USB flash drives have controller chips in the drive that, among other
things, talk USB protocol to the host. One of the other things they
do is try to distribute the writes over the available blocks,
extending the lifetime of the device beyond the raw lifetime of the
underlying NAND flash. But the firmware in the controller usually
assumes you are using a FAT file-system. If, for example, you use
EXT3 rather than FAT, you will probably confuse it. I don't know
what the effect will be on device life, but I'm guessing it will
probably be something like a return to the behavior of the raw NAND
flash.

Write blocks are large (4-8K or more). If you update one inode in a
block, you have to read the entire block, update the inode and write
the entire block back again. Each write to an inode causes an
effective write to all the inodes in the same block. So there's
roughly a 64x multiplier (8Kbytes/block divided by 128bytes/inode =
64 inodes/block) in the number of writes. Thus any given single
inode is good for roughly 16K updates before it wears out.

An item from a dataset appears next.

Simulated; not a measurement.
{"formula": "Ca2(O2)Cl2", "space_group": "C2/m", "property": "effective masses", "method": {"name": "r²SCAN+rVV10 without spin–orbit coupling or phonons, as the bare bands' conductivity masses, averaged over each edge's carriers at 300 K", "program": "The DFT code and BoltzTraP2 26.3.1", "known_error": "In our tests against HSE06 with spin–orbit coupling, r²SCAN's mean masses were 8% off for the electrons of 12 semiconductors and 13% off for the holes of nine, which were mostly too light."}, "notes": ["The layers lie in the ab plane.", "A carrier's mass is the harmonic mean over directions.", "The distance to the next band is the least at one k-point, among the states within 0.1 eV of the edge.", "Values are capped at 50 mₑ. A heavier mass is only rough, and the interpolation's noise can make it far too light.", "Coordinates of k are in the reciprocal axes of the conventional cell.", "The remaining notes are on the crystal's structure and ground state.", "The gap in r²SCAN+rVV10 is typically 20 to 30% too narrow, by our tests."], "caution": "The crystal's structure or ground state is in some doubt; see the notes after the results.", "values": {"electron_mass_mₑ": 1.3, "electron_masses_by_direction_mₑ": {"along b": 0.45, "at 3° from a": 33, "at 3° from the normal to the ab plane": "over 50"}, "electron_mass_within_layers_mₑ": 0.9, "electron_density_of_states_mass_mₑ": 7.5, "effective_density_of_conduction_states_at_300_K_per_cm3": 5.1e+20, "conduction_bottom_at": "near k = (0, 0.52, 0)", "distance_to_the_next_conduction_band_eV": 2.28, "hole_mass_mₑ": 2.8, "hole_masses_by_direction_mₑ": {"along a": 1.4, "along b": 2.8, "normal to the ab plane": "over 50"}, "hole_mass_within_layers_mₑ": 1.9, "hole_density_of_states_mass_mₑ": 4.4, "effective_density_of_valence_states_at_300_K_per_cm3": 2.3e+20, "valence_top_at": "zone-boundary point k = (1, 0, 0)", "distance_to_the_next_valence_band_eV": 0.25}, "structure": {"cell": {"a": 6.17, "b": 4.381, "c": 8.547, "beta": 93.36}, "sites": [["Ca", "4i", 0.2032, 0, 0.8323], ["O", "4g", 0, 0.3297, 0], ["Cl", "4i", 0.196, 0, 0.3327]], "relaxed_in": "r²SCAN+rVV10", "starting_structure": "a calculated one from the Alexandria database"}, "ground_state": {"method": "r²SCAN+rVV10", "program": "dft", "energy_above_hull_meV_per_atom": 41, "magnetic_order": "none"}, "notes_on_the_results": {"notes": ["Electrons, whose edge lies at a point near k = (0, 0.52, 0): 0.45 mₑ along b, 32.8 at 3° from a and 150 at 3° from the normal to the ab plane, with a harmonic mean of 1.34. Within the layers the mass runs from 0.45 mₑ along b to 32.8 along a, with a harmonic mean of 0.90. Their density-of-states mass, with all bands and valleys, is 7.48 mₑ. At the edge's own wavevector, the next band lies 2.71 eV higher. Among the states within 0.1 eV of the edge, that vertical distance falls to about 2.28 eV.", "Holes, whose edge lies at the zone-boundary point k = (1, 0, 0): 1.41 mₑ along a, 2.79 along b and 870 normal to the ab plane, with a harmonic mean of 2.81. Within the layers the mass runs from 1.41 mₑ along a to 2.79 along b, with a harmonic mean of 1.88. Their density-of-states mass, with all bands and valleys, is 4.39 mₑ. At the edge's own wavevector, the next band lies 0.34 eV lower. Among the states within 0.1 eV of the edge, that vertical distance falls to about 0.25 eV.", "The remaining notes are on the crystal's structure and ground state.", "Learned potentials relaxed some other structures of this formula and put them higher, and DFT didn't calculate them, so one may still be lower."]}, "run_times": {"this_property": ["r²SCAN+rVV10 single point with band energies (6 atoms, 96 k-points, bands at 138 k-points): 22 s on 4 vCPUs (Intel Xeon).", "r²SCAN+rVV10 single point with band energies, 4 runs (6 atoms, 96 k-points): from 6 s (bands at 267 k-points) to 11 s (bands at 320 k-points) on 16 vCPUs, summing to 31 s.", "BoltzTraP2, band interpolation and Boltzmann transport (6 atoms, 3 bands, 651 irreducible k-points): 12 s on 4 vCPUs (AMD EPYC).", "Together these used 11 vCPU-minutes."]}}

Let's suppose your rsync backup causes a small number of updates for
each inode it touches. Call it 10, conservatively (it very well
could be as low as 1 or 2 -- I don't know enough of the details of
how rsync works at the filesystem level). That gives you about 1600
rsync runs before you start to wear out the inodes. At twice a day,
you can safely use your USB flash drive for 800 days, or between 2
and 3 years.

So here's what I'd do. Use your USB flash drive for a year, then
retire it to the long-term archives and replace it with a new one.
Let that be one of those things you do on or near your birthday, like
schedule a checkup with your Doctor. Also: dismount the flash drive,
force an fsck, and remount it, every time you do a backup. This will
read and sanity-check every inode on the drive, without doing any
writes. If the fsck shows random errors, replace the drive because
it's probably starting to wear out.

Sound reasonable?


Rick



It does sound reasonable, with one sticking point: a lot of space in the
flash drive will never be used. I should have mentioned that; despite
having 900 files, the repository is currently only about 5 MB, and the
drive itself is 4 GB.

I'm looking at an alternative utility, svn-backup-dumps, in the same
package. I could do ~800 full backups, or many more incremental backups
with a full backup here and there, before running out of space. That
would only write most blocks once or twice, and once it filled up I
could erase old backups with only one write and reuse it, right? (If I
do this, should I reformat to FAT so the controllers won't be confused?)